Report: U.S. Corporations Aren't Paying Their Share of Taxes
The AFL-CIO has long called for an end to tax subsidies for companies that ship jobs overseas. Now, in a new report, Citizens for Tax Justice shows just how much money these loopholes are costing us. The new report finds that U.S. multinational corporations are engaging in a massive amount of tax avoidance, particularly through tax havens in small countries like Bermuda. The corporations report that they "earned" large portions of their profits in tiny, low-tax countries in order to lower their tax rates, despite not having much, if any, actual activity or profit in those countries. Bermuda, for instance, is home to reported profits by American companies that are 1,000% of the country's actual GDP.

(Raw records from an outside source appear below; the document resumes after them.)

Hf 2.031 11.07 -3.993
Hf 2.087 14.767 -3.996
Hf -2.048 11.173 -3.879
Hf 6.167 14.661 -3.88
N 0.011 7.336 -3.362
N 4.094 11.085 -3.395
N 4.11 14.745 -3.352
N 0.024 14.751 -3.398
N 4.107 18.5 -3.362
N 0.008 11.09 -3.349
N -2.052 9.225 -3.024
N 2.054 9.219 -2.926
N 2.06 12.919 -2.909
N 2.066 16.616 -2.926
N -2.052 12.942 -2.84
N 6.171 12.894 -2.839
Hf 0.052 5.53 -2.315
Hf -0.003 9.226 -2.333
Hf 4.111 9.229 -2.324
Hf 0.042 12.943 -2.278
Hf 4.078 12.896 -2.275
Hf 0.007 16.606 -2.324
Hf 4.122 16.609 -2.335
Hf 4.067 20.306 -2.314
Te -0.087 3.361 -0.008
Te 0.474 7.267 -0.008
Te 4.9 7.421 -0.008
Te -0.44 10.998 -0.009
Te 3.715 11.04 -0.008
Te 0.405 14.775 -0.008
Te 4.554 14.866 -0.008
Te -0.783 18.426 -0.009
Te 3.643 18.554 -0.009
Te 0.011 22.148 -0.007
Te 4.218 22.476 -0.008
Hf 0.052 5.529 2.298
Hf -0.003 9.227 2.318
Hf 4.111 9.229 2.309
Hf 0.041 12.94 2.261
Hf 4.077 12.894 2.26
Hf 0.006 16.607 2.306
Hf 4.121 16.611 2.32
Hf 4.066 20.306 2.299
N -2.052 12.942 2.824
N 6.17 12.893 2.825
N 2.052 9.22 2.911
N 2.059 12.918 2.893
N 2.065 16.616 2.909
N -2.053 9.226 3.008
N 0.012 7.336 3.345
N 0.009 11.091 3.336
N 4.11 14.745 3.334
N 4.107 18.501 3.347
N 4.095 11.085 3.381
N 0.024 14.751 3.38
Hf -2.048 11.174 3.865
Hf 6.166 14.662 3.863
Hf 2.032 11.07 3.98
Hf 2.087 14.766 3.978

One Hf vacancy (Hf23N24Te12, charge -4), loosely relaxed in r2SCAN:
59
Lattice="8.2245 7.384 0 -2.0561 9.23 -6.2995 -2.0561 9.23 6.2995" pbc="T T T"
Hf 2.044 11.081 -3.956
Hf 2.057 14.768 -3.973
Hf 6.187 14.819 -3.961
N 0.034 7.391 -3.455
N 0.004 14.772 -3.458
N 4.109 14.763 -3.458
N 4.143 11.08 -3.387
N 0.123 11.075 -3.337
N 3.989 18.462 -3.337
N 2.107 9.21 -2.907
N 2.087 12.95 -2.906
N 6.183 12.926 -2.906
N 2.028 16.587 -2.908
N -2.063 13.14 -2.712
N 6.178 16.397 -2.713
Hf -0.064 9.281 -2.373
Hf -0.076 12.853 -2.386
Hf 4.118 12.961 -2.354
Hf -0.003 16.575 -2.355
Hf 4.19 16.684 -2.386
Hf 4.178 20.255 -2.375
Hf 0.003 5.523 -2.325
Hf 4.118 9.235 -2.336
Te -0.033 3.76 -0.059
Te 0.07 7.433 -0.013
Te 4.162 7.386 -0.024
Te -0.033 11.118 0.024
Te 4.077 11.067 -0.009
Te 4.101 14.738 -0.001
Te 0.027 14.786 -0.001
Te 4.127 18.429 0.022
Te 0.018 18.482 -0.009
Te 4.053 22.105 -0.012
Hf -0.017 5.487 2.338
Hf -0.005 9.211 2.322
Hf 4.124 9.225 2.341
Hf -0.01 12.919 2.323
Hf 4.121 12.906 2.322
Hf -0.008 16.63 2.322
Hf 4.122 16.616 2.321
Hf 4.119 20.326 2.322
N 6.135 12.915 2.843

Often a corporation will have little more than a mailbox in the small, low-tax country, while having massive operations and workforces in the United States. The amount of revenue lost in the United States is significant, according to the report:
In 2008, American multinational companies reported earning 43% of their $940 billion in overseas profits in the five little tax-haven countries, even though only four percent of their foreign workforce and seven percent of their foreign investments were in these countries.

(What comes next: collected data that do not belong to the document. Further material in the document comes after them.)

N 1.449 7.522 3.053
N 7.036 2.54 3.419
Si 10.957 4.585 3.427
H 3.554 6.875 3.429
N 2.346 10.16 3.554
N 4.27 1.249 3.651
N 0.857 3.403 3.739
N 9.475 3.808 3.699
N 4.344 7.455 3.656
Si 2.356 4.224 3.842
Si 0.687 1.674 3.872
H 9.671 1.561 4.138
Si 9.606 6.677 4.479
N 6.757 7.284 4.522
N 10.507 1.23 4.593
N 11.126 5.992 4.612
N 2.38 5.651 4.723
Si 1.312 6.908 4.699
N 1.931 1.112 4.955
N 3.396 3.507 4.997
Si 3.502 1.847 5.134
N 8.432 5.491 5.118
Si 5.184 7.16 5.12
H 7.374 2.442 5.234
Si 1.885 10.683 5.164
Si 9.042 3.953 5.425
N 9.131 7.801 5.679
Si 10.366 0.223 5.923
Si 7.722 6.784 5.86
N 0.366 10.296 5.858
N 8.053 2.683 5.964
Si 3.266 4.975 5.958
N 4.828 5.641 6.026
N 1.855 7.717 6.163
N 8.87 10.752 6.249
H 10.897 4.915 6.287
N 3.11 10.166 6.268
H 5.585 10.698 6.424
N 5.041 8.259 6.492
N 10.24 4.2 6.579
N 4.199 1.559 6.702
Si 9.085 9.087 6.725
Si 3.356 8.532 6.76
Si 4.325 11.157 7
N 2.23 5.192 7.359
Si 5.773 5.282 7.44
N 6.976 6.571 7.37
N 10.784 0.703 7.487
Si 7.503 2.511 7.571
N 7.562 9.225 7.647
Si 0.505 10.513 7.596
N 6.092 3.573 7.672
Si 1.819 6.835 7.698
Si 6.266 8.151 7.814
Si 7.983 10.916 7.768
N 6.84 0.914 7.965
Si 4.697 2.585 8.106
N 1.776 0.267 8.213
Si 10.306 3.784 8.203
N 0.62 3.133 8.299
N 3.17 7.706 8.287
Si 0.618 1.47 8.477
N 8.993 2.697 8.488
Si 1.962 4.095 8.637
N 4.315 10.895 8.725
N 3.296 3.152 8.9
N 4.889 5.58 8.859
N 0.59 7.141 8.884
N 8.93 11.105 9.195
Si 5.725 0.438 9.276
Si 0.541 8.845 9.279
Si 4.28 7.057 9.444
N 10.273 4.954 9.462
N 5.601 8.186 9.455
Si 2.739 11.061 9.516
Si 9.48 1.426 9.561
H 5.261 5.025 9.623
N 5.132 1.923 9.741
H 9.342 5.262 9.715
N 11.15 1.255 10.022
N 2.003 9.602 10.023
N 1.699 4.935 10.129
Si 0.253 5.881 10.123
N 6.506 10.686 10.321
Si 3.611 2.382 10.45
N 2.485 1.081 10.743
Si 8.102 11.183 10.688
N 11.049 8.887 10.829
Si 5.875 9.181 10.841
N 8.494 1.58 10.948
H 8.891 7.326 10.851
N 3.842 6.56 11.043
Si 0.704 0.927 11.44
Si 2.898 5.095 11.354
Si 1.298 9.316 11.536
N 3.677 3.573 11.726
Si 10.047 7.754 11.656
N 11.178 6.414 11.753
O 7.056 8.781 11.926
N 4.492 9.229 11.935
Si 3.791 7.693 12.34
N 8.731 10.795 12.257
N 1.001 10.762 12.351
Si 9.104 1.218 12.487
N 2.076 8.082 12.483
N 10.801 1.657 12.63
O 2.172 5.465 12.772
O 5.66 4.784 12.924
Si 1.127 6.695 12.928
Si 7.448 9.98 13.005
N 6.105 11.111 13.045
Si 4.556 3.608 13.262
N 9.659 8.275 13.252
Si 4.63 10.295 13.34
H 10.174 9.127 13.465
O 5.417 2.292 13.596
O 3.294 11.189 13.601
O 8.055 1.698 13.659
N 4.702 7.088 13.752
Si 6.071 6.013 13.895
O 7.524 6.794 13.851
Si 1.728 10.821 13.881
Si 6.526 1.197 13.962
Si 0.129 1.956 14.168
O 1.243 3.119 14.192
O 0.794 6.939 14.512
Si 8.479 7.989 14.472
O 3.635 3.816 14.631
N 7.602 9.472 14.648
O 0.91 0.629 14.69
O 1.516 9.491 14.74
N 4.877 9.577 14.913
O 10.284 2.294 15.236
Si 4.535 7.947 15.247
O 6.259 5.217 15.307
Si 2.286 3.332 15.43
O 6.425 0.568 15.476
Si 1.526 8.054 15.462
Si 6.321 10.222 15.635
O 3.052 7.643 15.796
O 9.196 7.78 15.904
O 2.469 1.909 16.252
O 5.634 7.43 16.349
O 1.549 4.386 16.475
Si 6.363 6.01 16.708
Si 10.264 2.045 16.828
O 10.526 5.8 16.818
O 0.836 8.249 16.904
O 8.769 1.584 17.157
Si 9.344 6.827 17.203
O 6.198 9.985 17.245
O 0.106 1.002 17.269
O 7.855 6.166 17.321
Si 1.713 0.927 17.368
Si 0.236 4.694 17.424
O 1.983 10.601 17.483
O 10.609 3.393 17.618
O 5.514 5.144 17.733
Si 1.227 9.283 18.107
O 4.705 2.807 18.368
Si 7.992 1.805 18.547
O 7.303 3.273 18.607
O 9.706 7.547 18.625
Si 5.85 10.789 18.616
O 4.392 0.178 18.75
O 6.846 0.726 18.713
O 2.277 1.598 18.735
Si 5.822 3.926 18.732
O 11.104 9.749 18.739
O 0.623 5.164 18.908
Si 3.845 1.661 19.128
O 2.086 8.426 19.215
Si 9.994 8.871 19.533
O 9.076 1.486 19.695
O 8.565 9.583 19.765
O 6.037 9.848 19.929
O 5.726 4.628 20.177
O 3.812 6.559 20.2
Si 0.741 4.99 20.51
Si 2.495 7.482 20.491
O 3.934 2.122 20.674
O 1.834 3.815 20.724
Si 7.374 9.842 20.851
O 1.309 6.455 20.969
O 10.609 8.752 21.046
Si 4.815 5.613 21.077
Si 8.969 0.989 21.231
O 10.649 4.547 21.28
Si 3.124 3.24 21.514
O 7.666 11.326 21.489
O 10.24 0.069 21.608
O 2.889 8.462 21.733
O 8.939 2.411 22.01
O 3.979 4.543 21.974
O 5.765 6.549 21.962
O 7.271 8.709 22.006
Si 10.835 9.963 22.134
Si 10.03 3.542 22.439
O 1.113 10.27 22.364
O 2.642 2.447 22.815
Si 6.79 7.401 22.861
O 11.261 2.653 22.976
Si 2.178 9.211 22.966
O 8.061 6.468 23.259
O 10.121 9.473 23.497
Si 1.376 2.911 23.676
O 9.313 4.309 23.677
O 1.409 4.596 23.738
O 1.256 8.153 23.789
O 3.64 6.529 23.983
O 3.196 9.84 24.072
Si 8.297 5.335 24.408
N 6.075 7.782 24.373
Si 2.503 5.488 24.561
H 9.514 1.75 24.75
O 1.457 1.855 24.91
O 6.885 4.73 24.985
Si 4.669 7.153 25.112
Si 9.928 9.258 25.083
O 3.314 4.218 25.171
O 8.405 8.876 25.324
Si 1.045 7.984 25.379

If the profits from those companies were accurately reported and taxed in the United States, it could make a significant dent in the budget deficit and corporations would pay an effective tax rate much closer to the rate they are supposed to pay, according to the tax code. Citizens for Tax Justice says that tax avoidance problems can be greatly reduced by Congress passing legislation to end "deferral" on the process of allowing corporations to not pay taxes on current profits by shifting them overseas and then allowing the companies to later "repatriate" the profits with little or no taxes applied to them.